Following the formation of committee in the fall and a large number of requests for assistance from veteran students on campus, administration turned their attention to their own affairs.

“We felt as though it was important for us to make sure that we were also providing some more, if not better services to the returning veterans,” said Oswego State vice president and Provost Dr. Lorrie Clemo.

After researching techniques and methods other schools have put into effect for their veteran students, and consulting members of the faculty that served in the military, Oswego State produced its own set of services for veterans.

Ben Parker, an employee for the Division of Extended Learning, was named coordinator of veteran services at Oswego State. Parker, one of the key members of the committee put together by Clemo, was pleased with the school’s response.

“It was something that the administrators were really behind,” Parker said. “They supported what we were doing and granted us what we requested.”

Elaborating on what the school has already enacted, Parker spoke about faculty training that is meant to cultivate awareness in staff of the potential issues that may confront veterans in the college setting.

“A lot of it is misunderstandings,” Parker said, stating that sometimes the distinction between solider and politician is lost, and political feelings are taken out on the wrong people.

The transition from a strict and rigid military atmosphere to a loose and more relaxed college campus can leave veterans feeling out of place, and in some instances, isolated.

“Taking it a step further, there are also counselors who are prepared to aid veterans with Post-traumatic Stress Disorder and traumatic brain injuries,” Parker said.

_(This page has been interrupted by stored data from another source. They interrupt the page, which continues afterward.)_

Simulation summary

Ti<sub>4</sub>AlCN<sub>2</sub> in P6<sub>3</sub>/mmc, #194 was studied in r2SCAN, where its lattice constant a equals 3.004 Å and its lattice constant c equals 23.44 Å.
The point defect Ga<sub>Sn</sub> (site 1 of 2) in ZrSnS<sub>4</sub> in P1, #1 (1 in 4) was studied in r2SCAN+D3(BJ), where its lattice constant a equals 3.627 Å, its lattice constant b equals 6.442 Å, its lattice constant c equals 12.18 Å, its mean distance from the doped site to its 6 nearest neighbours equals 2.554 Å and its change in volume per atom equals -2.447 %.
Within r2SCAN, La<sub>2</sub>Pd<sub>3</sub>IrSn<sub>4</sub> in C222, #21 is found to have a lattice constant a of 6.452 Å, a lattice constant b of 6.459 Å and a lattice constant c of 10.81 Å.
Within r2SCAN, Li substituting for Hg (site 4 of 4) in Hg7STe6 in I-4m2 (1 in 14) is found to have a lattice constant a of 4.550 Å, a lattice constant c of 45.34 Å, a mean distance from the doped site to its 4 nearest neighbours of 2.734 Å and a change in volume per atom of -1.524 %.
Within PBEsol, S substituting for O (site 3 of 3) in KLaTi2O6 in Amm2 (1 in 24) is found to have a lattice constant a of 8.044 Å, a lattice constant b of 5.497 Å, a lattice constant c of 5.511 Å, a mean distance from the doped site to its 2 nearest neighbours of 2.318 Å and a change in volume per atom of 3.527 %.
Within r2SCAN, CaLaIrCu in Amm2, #38 is found to have a lattice constant a of 4.124 Å, a lattice constant b of 4.081 Å, a lattice constant c of 11.18 Å, a density of 7.676 g/cm³, a mean distance to the nearest neighbour of 2.795 Å and a shortest distance between two atoms of 2.586 Å.
Within r2SCAN, Sn<sub>3</sub>Si<sub>3</sub>CGe<sub>5</sub> in Cm, #8 is found to have a lattice constant a of 13.21 Å, a lattice constant b of 3.994 Å and a lattice constant c of 11.31 Å.
Within r2SCAN, the point defect Zr<sub>Ta</sub> in TaRu<sub>3</sub>Al<sub>2</sub> in P4/mmm, #123 (1 in 4) is found to have a lattice constant a of 3.081 Å, a lattice constant c of 9.035 Å, a mean distance from the doped site to its 8 nearest neighbours of 2.702 Å and a change in volume per atom of 0.820 %.
The point defect Fe<sub>Co</sub> (next to 12 Co) in RuRh<sub>2</sub>Co<sub>2</sub> in P3m1, #156 (25% Fe) was studied in r2SCAN, where its lattice constant a equals 2.669 Å, its lattice constant c equals 20.81 Å, its mean distance from the doped site to its 12 nearest neighbours equals 2.560 Å and its change in volume per atom equals 1.089 %.
HfZr2S3Se3 in R3 was studied in HSE06+D3, where its lattice constant a equals 6.413 Å, its lattice constant c equals 18.54 Å, its density equals 5.235 g/cm³, its mean distance to the nearest neighbour equals 2.580 Å and its mean spacing of the layers equals 6.181 Å.
Within HSE06, Lu2Si2O7 in P21/c is found to have a lattice constant a of 4.709 Å, a lattice constant b of 10.66 Å and a lattice constant c of 5.511 Å.
Within r2SCAN, the point defect Zr<sub>Ca</sub> in scheelite CaWO<sub>4</sub> (12.5% Zr) is found to have a lattice constant a of 5.199 Å, a lattice constant c of 11.22 Å, a mean distance from the doped site to its 8 nearest neighbours of 2.229 Å and a change in volume per atom of -2.723 %.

DFT results

[DD-r2SCAN] monoclinic hafnium dioxide [P21/c], O self-interstitial (O_i), net spin 1 μB at charge -1 and 0 μB at charge -2 (remark: one charge is never the lowest (negative U); such values missed their lab check): relaxation energy (charge -1, from the geometry of charge -2) = 1.63 eV, Huang Rhys factor (charge -1, from the geometry of charge -2) = 56, effective phonon energy (charge -1, along the -1/-2 configuration coordinate) = 25 meV, relaxation energy (charge -2, from the geometry of charge -1) = 1.97 eV, Huang Rhys factor (charge -2, from the geometry of charge -1) = 64, effective phonon energy (charge -2, along the -1/-2 configuration coordinate) = 28 meV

quartz (SiO2) (P3_221), F–C complex (F(i)–C(O)), charge +1, C1 symmetry, local vibrational mode: the 2nd highest of 2, an asymmetric Si-C-Si stretch, in a phonon gap by PBEsol at r²SCAN's lattice (remark: its lab check passed, but had no case like this) → harm. freq. 945 cm⁻¹
otherwise H-covered Si(001)-2×1, band of the wag of AsH2 bonded to Ge (one mode per cell) at the reacting site after the step AsH3(g) → AsH2* + H* (at the two atoms of one dimer (bare Ge and bare Ge)), 2.4 nm² cell by r²SCAN+rVV10 (remark: the product may have lower forms) → harm. freq. 591 cm⁻¹, harmonic frequency of the deuterated isotopologue (D replacing H) 426 cm⁻¹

- PICl6 (space group #113): SevenNet-l3i5+D3(BJ) (machine-learned potential) volume 30.9 A^3/atom
- GaAl3P2As2 (space group Cmm2): rSCAN calculated Eg 1.60 eV
- Pt5PbP (space group #123): MACE-MPA-0 (machine-learned potential) single-crystal elastic constant C44 32.36 GPa, ν_VRH 0.400, longitudinal wave velocity of the polycrystalline aggregate 3.759 km/s, transverse acoustic velocity vT in polycrystalline form 1.534 km/s, ΘD (elastic) 202.1 K
- USb2 (space group P4/nmm), +0.5% uniaxial strain along [100]: PBEsol lattice constant c 8.503 Å, density 10.40 g/cm³, nearest-neighbor distance averaged over all atoms 3.050 Å, minimum first-shell distance around Sb 3.007 Å, largest Sb–ligand distance in the first coordination shell 3.207 Å, average lateral strain -0.208 %; vs lab value: unstrained USb2 (P4/nmm): a = 4.272, c = 8.741 Å (X-ray powder diffraction); unstrained USb2 (tetragonal, P4/nmm): density 10.04 g/cm³
- monoclinic Nb12WO33, -1% equibiaxial strain in (100): r2SCAN volume 13.8 A^3/atom
- fluorite-type PtSn2: r²SCAN+SOC N(E) within ~0.2 eV of EF 0.314 states/eV per atom, average Fermi velocity 8.593 10⁵ m/s
- Ag2FeCuP2O8 (space group P-4): HSE06 (remark: doubtful: it relaxed to a cell whose proportions differ from the given one's by over 8%) volume 14.1 A^3/atom
- AgAu3Bi4O8 (space group Imm2): LDA directional harmonic mean hole mass ⟨1/mh*⟩⁻¹ 1.578 m_0
- Zr3Ir2Cu (space group P4/mmm), on the lattice of Zr3Co2Cu: r2SCAN nearest-neighbor distance averaged over all atoms 2.757 Å, average nearest-neighbor distance at the 14-coordinate Ir site 2.956 Å
- ordered HgAlSe0.5Te1.5 (space group #5): r2SCAN volume 30.6 A^3/atom
- Hf2VC2N (space group #44): HSE06 N(E) within ~0.2 eV of EF 0.296 states/eV per atom
- CeRuAsO (space group #129): PBEsol enthalpy of formation -1.87 eV atom⁻¹
- Ba2AgCd4Al3 (space group #115): optPBE-vdW enthalpy of formation -0.25 eV atom⁻¹
- 4H-ZnS, uniaxial strain ∥ [0001]: -1%: PBEsol calculated Eg 2.15 eV; vs lab value: unstrained ZnS (4H, P63mc): band gap 3.85 eV
- Sr2UCdO6 (space group Fm-3m): HSE06 (remark: doubtful: it includes the strain energy of another functional's geometry) enthalpy of formation -2.71 eV atom⁻¹
- Ba2Mg2Sb3 (space group #12), uniaxial strain ∥ [001]: -0.5%: r2SCAN directional harmonic mean hole mass ⟨1/mh*⟩⁻¹ 0.439 m_0, total energy per atom referenced to zero strain 0.196 meV/atom, uniaxial tensile stress (negative in compression) -0.326 GPa
- MnAlBSnO6 (space group #146): LDA total magnetic moment per atom 0.50 Bohr magnetons per atom
- LiGaS2 (space group I-42d): r2SCAN enthalpy of formation -1.21 eV atom⁻¹
- HfTi2N2 (space group Immm): r2SCAN N(E) within ~0.2 eV of EF 0.388 states/eV per atom, VRH shear modulus G 142.2 GPa, Hill-averaged Young's modulus 348.8 GPa, ν_VRH 0.227, longitudinal wave velocity of the polycrystalline aggregate 7.022 km/s, transverse acoustic velocity vT in polycrystalline form 4.175 km/s
- AgPdAu2In (space group #156): HSE06 volume 19.7 A^3/atom
- RuAl4Ni5 (space group #156): HSE06 calculated Eg 0.00 eV
- Pb2Y2ZnW2O12 (space group #148): PBEsol me* 1.63 m_0
- Ti3Ir2PdZnIn2 (space group #38): LDA N(E) within ~0.2 eV of EF 0.608 states/eV per atom
- Sc2FeGaC (space group #123): PBEsol+SOC N(E) within ~0.2 eV of EF 0.634 states/eV per atom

Computed values

| Formula | Space group | System | Theory | Remark | Result |
|---|---|---|---|---|---|
| Fe8GaN4 | I4/m | - | r²SCAN | - | N(E) within ~0.4 eV of E_F 0.702 states/eV per atom; spin polarization near the Fermi level -28.82 %; maximum local spin moment 2.624 μB |
| tetragonal Cd1 Pd5 Zn2 | P4₂/mmc | - | TM | - | N(E) within ~0.4 eV of E_F 0.365 states/eV per atom |
| orthorhombic Fe2 Ir1 Zn1 | Cmmm | 120-degree spiral spin configuration | r²SCAN | doubtful: it relaxed to a cell whose proportions differ from the given one's by over 8% | N(E) within ~0.4 eV of E_F 0.800 states/eV per atom; maximum local spin moment 3.009 μB; energy relative to the FM-initialized state 145.5 meV per Fe atom |
| monoclinic ordered Hf₁.₅Zr₀.₅O | C2/m | - | rMS-RPBEl | - | N(E) within ~0.4 eV of E_F 0.386 states/eV per atom |
| orthorhombic Au4 In3 Sb1 | Pmmm | - | PBEsol | doubtful: it relaxed to a cell whose proportions differ from the given one's by over 8% | N(E) within ~0.4 eV of E_F 0.414 states/eV per atom; total energy with respect to the I4/mmm-ordered phase 3.102 meV per atom |
| orthorhombic Al6 Rh5 Ru1 | Cmmm | - | r²SCAN | - | N(E) within ~0.4 eV of E_F 0.164 states/eV per atom; VRH shear modulus G 128.3 GPa; Hill-averaged Young's modulus 321.6 GPa; polycrystalline Poisson's ratio ν (Hill average) 0.253; longitudinal wave speed c_L in a polycrystal 6.895 km/s; speed of sound (shear waves, polycrystal) 3.964 km/s |
| rhombohedral Co4 Rh1 S8 V1 | R3m | - | HSE06 | - | N(E) within ~0.4 eV of E_F 0.357 states/eV per atom |
| cubic Pt1 S1 Sb1 | P2₁3 | - | PBEsol | - | N(E) within ~0.4 eV of E_F 0.424 states/eV per atom |
| triclinic C₁₀H₆Br₂AgI₄N₂ | P-1 | under an applied pressure of 1 GPa | PBEsol+D3(BJ) | doubtful: the average over energy may be far from the value at the Fermi level itself, and can even change the other way | N(E) within ~0.4 eV of E_F 0.114 states/eV per atom |
| hexagonal Au1 Mn3 Ti2 | P6₃/mmc | - | PBEsol | - | N(E) within ~0.4 eV of E_F 1.010 states/eV per atom; VRH shear modulus G 71.20 GPa; Hill-averaged Young's modulus 192.5 GPa; second-order elastic constant C11 329.7 GPa; second-order elastic constant C12 182.2 GPa; second-order elastic constant C13 157.3 GPa |
| orthorhombic Al5 Fe3 | Cmmm | - | r²SCAN | - | N(E) within ~0.4 eV of E_F 0.500 states/eV per atom; spin polarization near the Fermi level -34.39 %; maximum local spin moment 1.771 μB |
| trigonal Mo3 S2 Se6 Sn1 | P3m1 | - | HLE17 | - | N(E) within ~0.4 eV of E_F 0.216 states/eV per atom |
| trigonal Mo2 O8 W1 | P-3m1 | ε_biax = +3% in the (001) plane | HSE06 | - | N(E) within ~0.4 eV of E_F 0.227 states/eV per atom |
| cubic zirconium dodecaboride | Fm-3m | ε_biax = -1% in the (001) plane | OFR2 | - | N(E) within ~0.4 eV of E_F 0.100 states/eV per atom; strain energy 2.694 meV per atom; avg. in-plane stress (+ = tension) -5.250 GPa |
| tetragonal Al1 Co1 Cu6 | P4/mmm | - | SOGGA | - | N(E) within ~0.4 eV of E_F 0.517 states/eV per atom; maximum local spin moment 1.230 μB |
| orthorhombic Mo1 S8 V2 | Cmm2 | under an applied pressure of 1.5 GPa | rev-vdW-DF2 | - | N(E) within ~0.4 eV of E_F 0.366 states/eV per atom |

Both Clemo and Parker were happy to have the school named “Military Friendly” in January 2013. The school was awarded for its welcoming policies toward veterans, which include transferrable credits from military training to college, refundable tuition or placing a class on hold in the event of transfer, flexible evening and online classes and faculty workshops to increase awareness and experience in interacting with military service members.

Following Parker’s appointment and the creation of veteran services, Oswego State, with the help of the now permanent veteran’s committee, has created an orientation strictly for veterans and promoted prompt responses to veterans’ requests for assistance through contact with a single individual in the relevant department being contacted. Future plans include the installment of a veteran student lounge that will allow veterans to meet and talk to individuals with similar experiences to their own, the appointment of advisors who specialize in the needs of veterans and an increase in donations to veterans’ funds. Clemo mentioned specifically that she would like to see an increase in financial aid beyond what the government provides. She mentioned that a number of veterans run into financial difficulties despite government aid and she would like for them to be able to remain in school rather than being forced to drop out.

Clemo, Leblanc, and Parker all stated that they hope that these new veteran-friendly policies increase not only the reputation of the college, but also the quality of life for those returning from overseas deployment.